_TASK_
Scan the entries below for the word "quality". Copy out every line in which it occurs.

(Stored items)
┌──
First-principles data

Y2Rh9B6 (P6/mmm, no. 191)
functional: r2SCAN meta-GGA
shear modulus: 109 GPa
Young's modulus: 281 GPa
Poisson ratio: 0.29
density: 8.48 g/cm³
hydrostatic bulk modulus: 219 GPa
universal anisotropy index: 0.15

Ag2TiF8 (P-3m1, no. 164)
functional: r2SCAN meta-GGA
volume: 14 Å³ per atom

Zr5Pb3O (P6_3/mcm, no. 193)
functional: r2SCAN meta-GGA
absorption of a small sphere in water (400 to 700 nm): 13 μm²/μm³
absorption of a small sphere in water (700 to 1350 nm): 5.5 μm²/μm³

Cs2MgFe(CN)6 (Fm-3m, no. 225)
functional: r2SCAN meta-GGA
electrons per atom (filled shells, Cs 5p): 6.0
band centre from the valence band top (filled shells, Cs 5p): -7.74 eV
electrons per atom (filled shells, Fe 3d): 6.8
band centre from the valence band top (filled shells, Fe 3d): -1.45 eV
electrons per atom (filled shells, C 2p): 2.5
band centre from the valence band top (filled shells, C 2p): -3.92 eV

CaPtGa (P63/mmc)
functional: r2SCAN meta-GGA
unscreened plasma energy of free electrons: 6.34 eV
least unscreened plasma energy over polarisations: 5.16 eV
lowest plasmon: 11.49 eV
plasmonic quality −ε1/ε2 at 633 nm: 0.78
sunlight absorbed by an opaque piece: 33 %
daylight through a 10 nm film: 43 %

MgCuGe (I4/mmm, no. 139)
functional: r2SCAN meta-GGA
unscreened plasma energy of free electrons: 5.65 eV
least unscreened plasma energy over polarisations: 4.53 eV
lowest plasmon: 15.46 eV
plasmonic quality −ε1/ε2 at 633 nm: 0.32
sunlight absorbed by an opaque piece: 37 %
daylight through a 10 nm film: 34 %

AuTiF6 (P-1, no. 2)
functional: r2SCAN+U+rVV10
Neel temperature: 16 K
mean field temperature: 25 K
Curie Weiss temperature: -23 K
magnon bandwidth: 13 meV
fastest magnon speed: 11 km/s
slowest magnon speed: 1.6 km/s

C11H11Cl2N3O3 (P-1, no. 2)
functional: r2SCAN+rVV10
calculated least direct gap: 2.93 eV

Tl2Ag2PuSe4 (C2/m)
functional: r2SCAN+rVV10 shifted to the HSE06 gap
calculated onset above band gap: 0.17 eV
onset of direct absorption at 10 per μm: 1.28 eV
direct absorption at 589 nm: 12 per μm
efficiency of an ideal solar cell 0.5 μm thick by direct absorption: 25.0 %

Li2PtP (R3m)
functional: r2SCAN meta-GGA
calculated band gap with spin-orbit coupling: 0.00 eV

Fr2HgPdCl6 (I4/mmm, no. 139)
functional: r2SCAN+rVV10
volume: 30 Å³ per atom

Ba4SbOTe (Cmcm, no. 63), 121Sb Mössbauer spectrum
functional: r2SCAN+rVV10
isomer shift against InSb (Sb): 1.29 mm/s
quadrupole coupling (Sb): -1.90 mm/s
field gradient Vzz (Sb): 4.34 ×10²¹ V/m²
field gradient's asymmetry (Sb): 0.77

Cr2MnNi9 (P4/mmm, no. 123)
functional: r2SCAN meta-GGA
mean Bader charge (Cr): 0.84 e
mean Bader charge (Mn): 0.68 e
mean Bader charge (Ni): -0.26 e

Y6Pd5Zn (Cmmm, no. 65)
functional: r2SCAN meta-GGA
volume: 22 Å³ per atom

EuC2 (C2/c)
functional: r2SCAN meta-GGA
nearest neighbours (C–C): 1.26 Å
nearest neighbours (Eu–C): 2.61 Å

C16H10CdN6S2 (P-1, no. 2)
functional: r2SCAN+rVV10
volume: 11 Å³ per atom
lab value: volume 11.54 Å³/atom (213 K, diffraction)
└──
_EXPECTED ANSWER_
plasmonic quality −ε1/ε2 at 633 nm: 0.78
plasmonic quality −ε1/ε2 at 633 nm: 0.32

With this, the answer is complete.